Belle Place recommends Acute Misfortune: The Life and Death of Adam Cullen by Erik Jensen
The contemporary artist Adam Cullen is best known for his Archibald Prize-winning portrait of David Wenham. In Acute Misfortune, Erik Jensen – founding editor of The Saturday Paper – chronicles his intense four-year relationship with the deeply troubled artist, beginning in 2008, when Cullen invited Jensen to stay in his spare room and write his autobiography. Jensen’s tightly focussed portrait of Cullen promises to be simultaneously gripping and repellent – an enthralling account of an artist’s self-destruction.
Click here to pre-order your signed copy ($32.99).

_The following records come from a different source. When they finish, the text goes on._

Relaxed structures: BaPd6Ge4

In BaPd6Ge4, one Ge atom in 12 (9-fold site) was replaced by Si, Ga or In. All runs used one cell of 33 atoms, in which the atoms and the lattice relaxed.

BaPd6Ge4 (P-6m2), relaxed in HSE06:
{"group": "P-6m2", "cell": {"a": 7.254, "c": 4.165}, "sites": [["Ba", "1a", 0, 0, 0], ["Ge", "1e", "2/3", "1/3", 0], ["Ge", "3k", 0.2034, 0.4069, 0.5], ["Pd", "3j", 0.07, 0.535, 0], ["Pd", "3k", 0.4081, 0.2041, 0.5]]}

Si substituting for Ge (9-fold site) in BaPd6Ge4 (P-6m2), 1 in 12, relaxed in r2SCAN:
{"group": "R32", "cell": {"a": 12.589, "c": 12.414}, "sites": [["Ba", "9e", 0, 0.6652, 0.5], ["Ge", "6c", 0, 0, 0.1681], ["Ge", "9d", 0, 0.4648, 0], ["Ge", "18f", 0, 0.4639, 0.6673], ["Pd", "9d", 0, 0.8712, 0], ["Pd", "9e", 0, 0.1968, 0.5], ["Pd", "18f", 0.0003, 0.8723, 0.6625], ["Pd", "18f", 0.0013, 0.2028, 0.1675], ["Si", "3b", 0, 0, 0.5]]}

Si substituting for Ge (9-fold site) in BaPd6Ge4 (P-6m2), 1 in 12, relaxed in PBEsol:
{"group": "R32", "cell": {"a": 12.58, "c": 12.101}, "sites": [["Ba", "9d", 0, 0.6654, 0], ["Ge", "6c", 0, 0, 0.332], ["Ge", "9e", 0, 0.4681, 0.5], ["Ge", "18f", 0, 0.4674, 0.8328], ["Pd", "9d", 0, 0.1979, 0], ["Pd", "9e", 0, 0.871, 0.5], ["Pd", "18f", 0.0001, 0.872, 0.1627], ["Pd", "18f", 0.0009, 0.2026, 0.6674], ["Si", "3a", 0, 0, 0]]}

Si substituting for Ge (9-fold site) in BaPd6Ge4 (P-6m2), 1 in 12, relaxed in HSE06:
{"group": "R32", "cell": {"a": 12.547, "c": 12.449}, "sites": [["Ba", "9e", 0, 0.6653, 0.5], ["Ge", "6c", 0, 0, 0.1679], ["Ge", "9d", 0, 0.464, 0], ["Ge", "18f", 0, 0.4631, 0.3326], ["Pd", "9d", 0, 0.8708, 0], ["Pd", "9e", 0, 0.1966, 0.5], ["Pd", "18f", 0.0003, 0.8719, 0.663], ["Pd", "18f", 0.0013, 0.2028, 0.1675], ["Si", "3b", 0, 0, 0.5]]}

Ga substituting for Ge (9-fold site) in BaPd6Ge4 (P-6m2), 1 in 12, relaxed in r2SCAN:
{"group": "R32", "cell": {"a": 12.626, "c": 12.395}, "sites": [["Ba", "9d", 0, 0.6669, 0], ["Ga", "3a", 0, 0, 0], ["Ge", "6c", 0, 0, 0.3333], ["Ge", "9e", 0, 0.4639, 0.5], ["Ge", "18f", 0, 0.4642, 0.167], ["Pd", "9d", 0, 0.2032, 0], ["Pd", "9e", 0, 0.8711, 0.5], ["Pd", "18f", 0.0004, 0.8712, 0.833], ["Pd", "18f", 0.0008, 0.2014, 0.3331]]}

Ga substituting for Ge (9-fold site) in BaPd6Ge4 (P-6m2), 1 in 12, relaxed in PBEsol:
{"group": "R32", "cell": {"a": 12.601, "c": 12.121}, "sites": [["Ba", "9d", 0, 0.667, 0], ["Ga", "3a", 0, 0, 0], ["Ge", "6c", 0, 0, 0.3333], ["Ge", "9e", 0, 0.4669, 0.5], ["Ge", "18f", 0, 0.4673, 0.8331], ["Pd", "9d", 0, 0.2032, 0], ["Pd", "9e", 0, 0.8709, 0.5], ["Pd", "18f", 0.0003, 0.8709, 0.8328], ["Pd", "18f", 0.0006, 0.2016, 0.3331]]}

Ga substituting for Ge (9-fold site) in BaPd6Ge4 (P-6m2), 1 in 12, relaxed in HSE06:
{"group": "R32", "cell": {"a": 12.606, "c": 12.398}, "sites": [["Ba", "9e", 0, 0.6671, 0.5], ["Ga", "3b", 0, 0, 0.5], ["Ge", "6c", 0, 0, 0.1665], ["Ge", "9d", 0, 0.4632, 0], ["Ge", "18f", 0.0002, 0.4637, 0.6669], ["Pd", "9d", 0, 0.8708, 0], ["Pd", "9e", 0, 0.2038, 0.5], ["Pd", "18f", 0.0005, 0.8709, 0.3324], ["Pd", "18f", 0.0011, 0.2014, 0.8332]]}

In substituting for Ge (9-fold site) in BaPd6Ge4 (P-6m2), 1 in 12, relaxed in r2SCAN:
{"group": "R32", "cell": {"a": 12.657, "c": 12.532}, "sites": [["Ba", "9d", 0, 0.6705, 0], ["Ge", "6c", 0, 0, 0.3367], ["Ge", "9e", 0, 0.462, 0.5], ["Ge", "18f", 0.0007, 0.4649, 0.8347], ["In", "3a", 0, 0, 0], ["Pd", "9d", 0, 0.2126, 0], ["Pd", "9e", 0, 0.8706, 0.5], ["Pd", "18f", 0.0018, 0.8702, 0.8248], ["Pd", "18f", 0.0041, 0.2018, 0.3355]]}

In substituting for Ge (9-fold site) in BaPd6Ge4 (P-6m2), 1 in 12, relaxed in PBEsol:
{"group": "R32", "cell": {"a": 12.618, "c": 12.274}, "sites": [["Ba", "9e", 0, 0.6704, 0.5], ["Ge", "6c", 0, 0, 0.1634], ["Ge", "9d", 0, 0.4649, 0], ["Ge", "18f", 0.0005, 0.4674, 0.3345], ["In", "3b", 0, 0, 0.5], ["Pd", "9d", 0, 0.8704, 0], ["Pd", "9e", 0, 0.2116, 0.5], ["Pd", "18f", 0.0014, 0.8696, 0.3247], ["Pd", "18f", 0.0032, 0.202, 0.8353]]}

In substituting for Ge (9-fold site) in BaPd6Ge4 (P-6m2), 1 in 12, relaxed in HSE06:
{"group": "R32", "cell": {"a": 12.628, "c": 12.559}, "sites": [["Ba", "9e", 0, 0.6705, 0.5], ["Ge", "6c", 0, 0, 0.1632], ["Ge", "9d", 0, 0.461, 0], ["Ge", "18f", 0.0007, 0.4639, 0.3349], ["In", "3b", 0, 0, 0.5], ["Pd", "9d", 0, 0.8703, 0], ["Pd", "9e", 0, 0.2132, 0.5], ["Pd", "18f", 0.002, 0.8699, 0.3246], ["Pd", "18f", 0.0043, 0.2018, 0.8358]]}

Judi Mitchell recommends The Rosie Effect by Graeme Simsion
(due in late September)
I picked up Graeme Simsion’s The Rosie Project during the busy Christmas period last year. Reading it inspired an exciting return to Australian Literature after a considerable absence, and I discovered the future of Oz Fiction is in very good hands; Hannah Kent’s Burial Rites being one such example. Now, for me and all Don Tillman fans out there, the wait is almost over… that is if you’re happy to wait for another three months. Aaaaggghhhh! Due just in time for my birthday (hint, hint) – The Rosie Effect continues the delightful, witty and uplifting relationship of Don and Rosie in NYC. And there is a new addition on the way!
Click here to pre-order your signed copy ($29.99).

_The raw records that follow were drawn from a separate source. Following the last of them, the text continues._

Relaxed structures: Pd2Al3

The amount of W in Pd2Al3 was varied, by putting it in place of one Al atom (6-fold site) in cells of 70, 45 and 30 atoms. In each cell the atoms and the lattice relaxed.

Pd2Al3 (P-3m1), relaxed in WC (Quantum ESPRESSO):
{"group": "P-3m1", "cell": {"a": 4.206, "c": 5.173}, "sites": [["Al", "1a", 0, 0, 0], ["Al", "2d", "1/3", "2/3", 0.6451], ["Pd", "2d", "1/3", "2/3", 0.1569]]}

Pd2Al3 (P-3m1), relaxed in r2SCAN+SOC (our DFT code):
{"group": "P-3m1", "cell": {"a": 4.211, "c": 5.174}, "sites": [["Al", "1a", 0, 0, 0], ["Al", "2d", "1/3", "2/3", 0.6457], ["Pd", "2d", "1/3", "2/3", 0.1571]]}

W substituting for Al (6-fold site) in Pd2Al3 (P-3m1), 2.38% W, relaxed in r2SCAN (our DFT code):
{"group": "P-3", "cell": {"a": 11.176, "c": 10.33}, "sites": [["Al", "1b", 0, 0, 0.5], ["Al", "2d", "1/3", "2/3", 0.1771], ["Al", "2d", "1/3", "2/3", 0.6759], ["Al", "6g", 0.0477, 0.811, 0.1774], ["Al", "6g", 0.0481, 0.8076, 0.6755], ["Al", "6g", 0.0955, 0.6167, 0.8216], ["Al", "6g", 0.0956, 0.6195, 0.3226], ["Al", "6g", 0.1432, 0.4297, 0], ["Al", "6g", 0.1432, 0.4291, 0.4995], ["Pd", "2d", "1/3", "2/3", 0.4203], ["Pd", "2d", "1/3", "2/3", 0.9215], ["Pd", "6g", 0.0472, 0.8096, 0.4206], ["Pd", "6g", 0.0484, 0.8077, 0.9194], ["Pd", "6g", 0.0949, 0.6197, 0.078], ["Pd", "6g", 0.0954, 0.6189, 0.5777], ["W", "1a", 0, 0, 0]]}

W substituting for Al (6-fold site) in Pd2Al3 (P-3m1), 2.38% W, relaxed in PBEsol (our DFT code):
{"group": "P-3", "cell": {"a": 11.145, "c": 10.304}, "sites": [["Al", "1b", 0, 0, 0.5], ["Al", "2d", "1/3", "2/3", 0.1773], ["Al", "2d", "1/3", "2/3", 0.6761], ["Al", "6g", 0.0475, 0.8117, 0.1772], ["Al", "6g", 0.0481, 0.8076, 0.6757], ["Al", "6g", 0.0954, 0.6166, 0.8213], ["Al", "6g", 0.0955, 0.6196, 0.3223], ["Al", "6g", 0.1432, 0.4298, 0.0002], ["Al", "6g", 0.1432, 0.4291, 0.4994], ["Pd", "2d", "1/3", "2/3", 0.4209], ["Pd", "2d", "1/3", "2/3", 0.922], ["Pd", "6g", 0.0471, 0.8097, 0.4211], ["Pd", "6g", 0.0485, 0.8073, 0.9201], ["Pd", "6g", 0.095, 0.6197, 0.0775], ["Pd", "6g", 0.0954, 0.619, 0.577], ["W", "1a", 0, 0, 0]]}

W substituting for Al (6-fold site) in Pd2Al3 (P-3m1), 2.38% W, relaxed in HSE06 (our DFT code):
{"group": "P-3", "cell": {"a": 11.172, "c": 10.323}, "sites": [["Al", "1b", 0, 0, 0.5], ["Al", "2d", "1/3", "2/3", 0.3239], ["Al", "2d", "1/3", "2/3", 0.8225], ["Al", "6g", 0.0477, 0.236, 0.8223], ["Al", "6g", 0.0481, 0.2406, 0.3244], ["Al", "6g", 0.0954, 0.4788, 0.1787], ["Al", "6g", 0.0956, 0.4759, 0.6778], ["Al", "6g", 0.1432, 0.7135, 0], ["Al", "6g", 0.1433, 0.714, 0.5006], ["Pd", "2d", "1/3", "2/3", 0.0776], ["Pd", "2d", "1/3", "2/3", 0.5789], ["Pd", "6g", 0.047, 0.2374, 0.5787], ["Pd", "6g", 0.0484, 0.2404, 0.0797], ["Pd", "6g", 0.0948, 0.4751, 0.9228], ["Pd", "6g", 0.0953, 0.4762, 0.423], ["W", "1a", 0, 0, 0]]}

W substituting for Al (6-fold site) in Pd2Al3 (P-3m1), 2.38% W, relaxed in HISS (our DFT code):
{"group": "P-3", "cell": {"a": 11.154, "c": 10.301}, "sites": [["Al", "1b", 0, 0, 0.5], ["Al", "2d", "1/3", "2/3", 0.3239], ["Al", "2d", "1/3", "2/3", 0.8225], ["Al", "6g", 0.0477, 0.2361, 0.8222], ["Al", "6g", 0.0481, 0.2406, 0.3244], ["Al", "6g", 0.0954, 0.4787, 0.1786], ["Al", "6g", 0.0955, 0.4758, 0.6777], ["Al", "6g", 0.1432, 0.7136, 0], ["Al", "6g", 0.1433, 0.714, 0.5006], ["Pd", "2d", "1/3", "2/3", 0.0773], ["Pd", "2d", "1/3", "2/3", 0.5786], ["Pd", "6g", 0.047, 0.2374, 0.5783], ["Pd", "6g", 0.0484, 0.2402, 0.0794], ["Pd", "6g", 0.0948, 0.475, 0.9232], ["Pd", "6g", 0.0953, 0.4762, 0.4232], ["W", "1a", 0, 0, 0]]}

W substituting for Al (6-fold site) in Pd2Al3 (P-3m1), 3.7% W, relaxed in r2SCAN (our DFT code):
{"group": "R-3m", "cell": {"a": 12.7, "c": 15.465}, "sites": [["Al", "6c", 0, 0, 0.3328], ["Al", "18f", 0, 0.3344, 0], ["Al", "18h", 0.1108, 0.2215, 0.1182], ["Al", "18h", 0.1108, 0.2216, 0.7841], ["Al", "18h", 0.111, 0.2221, 0.4515], ["Pd", "18h", 0.1088, 0.5544, 0.6134], ["Pd", "18h", 0.1108, 0.2216, 0.281], ["Pd", "18h", 0.111, 0.5555, 0.2807], ["W", "3a", 0, 0, 0]]}

W substituting for Al (6-fold site) in Pd2Al3 (P-3m1), 3.7% W, relaxed in PBEsol (our DFT code):
{"group": "R-3m", "cell": {"a": 12.666, "c": 15.423}, "sites": [["Al", "6c", 0, 0, 0.3332], ["Al", "18f", 0, 0.3345, 0], ["Al", "18h", 0.1104, 0.2208, 0.1182], ["Al", "18h", 0.1108, 0.2215, 0.7843], ["Al", "18h", 0.111, 0.2221, 0.4517], ["Pd", "18h", 0.1085, 0.5542, 0.6138], ["Pd", "18h", 0.1108, 0.2216, 0.2814], ["Pd", "18h", 0.111, 0.5555, 0.2811], ["W", "3a", 0, 0, 0]]}

W substituting for Al (6-fold site) in Pd2Al3 (P-3m1), 3.7% W, relaxed in HSE06 (our DFT code):
{"group": "R-3m", "cell": {"a": 12.698, "c": 15.448}, "sites": [["Al", "6c", 0, 0, 0.3327], ["Al", "18f", 0, 0.3344, 0], ["Al", "18h", 0.1104, 0.2209, 0.1184], ["Al", "18h", 0.1108, 0.2215, 0.7843], ["Al", "18h", 0.1111, 0.5556, 0.1184], ["Pd", "18h", 0.1087, 0.5543, 0.6143], ["Pd", "18h", 0.1108, 0.2215, 0.2815], ["Pd", "18h", 0.1111, 0.2222, 0.6145], ["W", "3a", 0, 0, 0]]}

W substituting for Al (6-fold site) in Pd2Al3 (P-3m1), 3.7% W, relaxed in HISS (our DFT code):
{"group": "R-3m", "cell": {"a": 12.68, "c": 15.412}, "sites": [["Al", "6c", 0, 0, 0.3326], ["Al", "18f", 0, 0.3345, 0], ["Al", "18h", 0.1104, 0.2209, 0.1185], ["Al", "18h", 0.1106, 0.2213, 0.7844], ["Al", "18h", 0.111, 0.5555, 0.1183], ["Pd", "18h", 0.1083, 0.5541, 0.6148], ["Pd", "18h", 0.1108, 0.2215, 0.2817], ["Pd", "18h", 0.111, 0.222, 0.6147], ["W", "3a", 0, 0, 0]]}

W substituting for Al (6-fold site) in Pd2Al3 (P-3m1), 5.56% W, relaxed in r2SCAN (our DFT code):
{"group": "P-31m", "cell": {"a": 7.355, "c": 10.28}, "sites": [["Al", "1b", 0, 0, 0.5], ["Al", "2c", "1/3", "2/3", 0], ["Al", "2d", "1/3", "2/3", 0.5], ["Al", "6k", 0, 0.3289, 0.823], ["Al", "6k", 0, 0.337, 0.3237], ["Pd", "6k", 0, 0.3323, 0.5785], ["Pd", "6k", 0, 0.3371, 0.0806], ["W", "1a", 0, 0, 0]]}

W substituting for Al (6-fold site) in Pd2Al3 (P-3m1), 5.56% W, relaxed in PBEsol (our DFT code):
{"group": "P-31m", "cell": {"a": 7.336, "c": 10.249}, "sites": [["Al", "1b", 0, 0, 0.5], ["Al", "2c", "1/3", "2/3", 0], ["Al", "2d", "1/3", "2/3", 0.5], ["Al", "6k", 0, 0.327, 0.823], ["Al", "6k", 0, 0.3375, 0.3235], ["Pd", "6k", 0, 0.3323, 0.578], ["Pd", "6k", 0, 0.3379, 0.0799], ["W", "1a", 0, 0, 0]]}

W substituting for Al (6-fold site) in Pd2Al3 (P-3m1), 5.56% W, relaxed in WC (Quantum ESPRESSO):
{"group": "P-31m", "cell": {"a": 7.347, "c": 10.269}, "sites": [["Al", "1b", 0, 0, 0.5], ["Al", "2c", "1/3", "2/3", 0], ["Al", "2d", "1/3", "2/3", 0.5], ["Al", "6k", 0, 0.3266, 0.823], ["Al", "6k", 0, 0.3376, 0.3236], ["Pd", "6k", 0, 0.3323, 0.5784], ["Pd", "6k", 0, 0.3383, 0.0805], ["W", "1a", 0, 0, 0]]}

W substituting for Al (6-fold site) in Pd2Al3 (P-3m1), 5.56% W, relaxed in r2SCAN+SOC (our DFT code):
{"group": "P-31m", "cell": {"a": 7.354, "c": 10.282}, "sites": [["Al", "1b", 0, 0, 0.5], ["Al", "2c", "1/3", "2/3", 0], ["Al", "2d", "1/3", "2/3", 0.5], ["Al", "6k", 0, 0.3287, 0.823], ["Al", "6k", 0, 0.337, 0.3238], ["Pd", "6k", 0, 0.3323, 0.5784], ["Pd", "6k", 0, 0.3375, 0.0806], ["W", "1a", 0, 0, 0]]}

W substituting for Al (6-fold site) in Pd2Al3 (P-3m1), 5.56% W, relaxed in HSE06 (our DFT code):
{"group": "P-31m", "cell": {"a": 7.357, "c": 10.255}, "sites": [["Al", "1b", 0, 0, 0.5], ["Al", "2c", "1/3", "2/3", 0], ["Al", "2d", "1/3", "2/3", 0.5], ["Al", "6k", 0, 0.3288, 0.8227], ["Al", "6k", 0, 0.3371, 0.3232], ["Pd", "6k", 0, 0.3323, 0.5778], ["Pd", "6k", 0, 0.3365, 0.079], ["W", "1a", 0, 0, 0]]}

W substituting for Al (6-fold site) in Pd2Al3 (P-3m1), 5.56% W, relaxed in HISS (our DFT code):
{"group": "P-31m", "cell": {"a": 7.345, "c": 10.232}, "sites": [["Al", "1b", 0, 0, 0.5], ["Al", "2c", "1/3", "2/3", 0], ["Al", "2d", "1/3", "2/3", 0.5], ["Al", "6k", 0, 0.3296, 0.8226], ["Al", "6k", 0, 0.3369, 0.3232], ["Pd", "6k", 0, 0.3323, 0.5775], ["Pd", "6k", 0, 0.336, 0.0783], ["W", "1a", 0, 0, 0]]}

Emily Harms recommends My Story by Julia Gillard
(due in early October)
I am really looking forward to reading Gillard’s observations of her three years and three days as Prime Minister of Australia. Considering we have read so much about this particular time through recent accounts from others – The Stalking of Julia Gillard, Bewitched and Bedevilled, Gravity – it will be refreshing to hear Julia describe what life was really like as Australia’s first female prime minister in her own words, and reveal what was hidden behind the resilience and dignified courage she showed at all times, even in the thick of the vicious hate campaigns directed against her. My Story will no doubt provide us with many new insights into what it takes to be a woman leader in contemporary politics.
Click here to pre-order your signed copy ($39.99, ).
Nina Kenwood recommends Laurinda by Alice Pung
(due in late October)
I used to work at Black Inc., the publisher of Alice Pung’s memoirs Unpolished Gem and Her Father’s Daughter. Promoting Alice’s work was always a delight – not just because she is lovely but because her writing has that something special about it. Alice’s first book, Unpolished Gem, was a break out success because so many people, of all ages, connected with her story. Ever since I read Unpolished Gem, I’ve hoped Alice would write a novel with a teenage protagonist. Now I’ve finally got my wish, and that novel is coming! Laurinda is Alice’s debut young-adult novel, set in an exclusive girls’ school. Knowing Alice’s style, this book will appeal equally to adults and teens and I can’t wait to read it.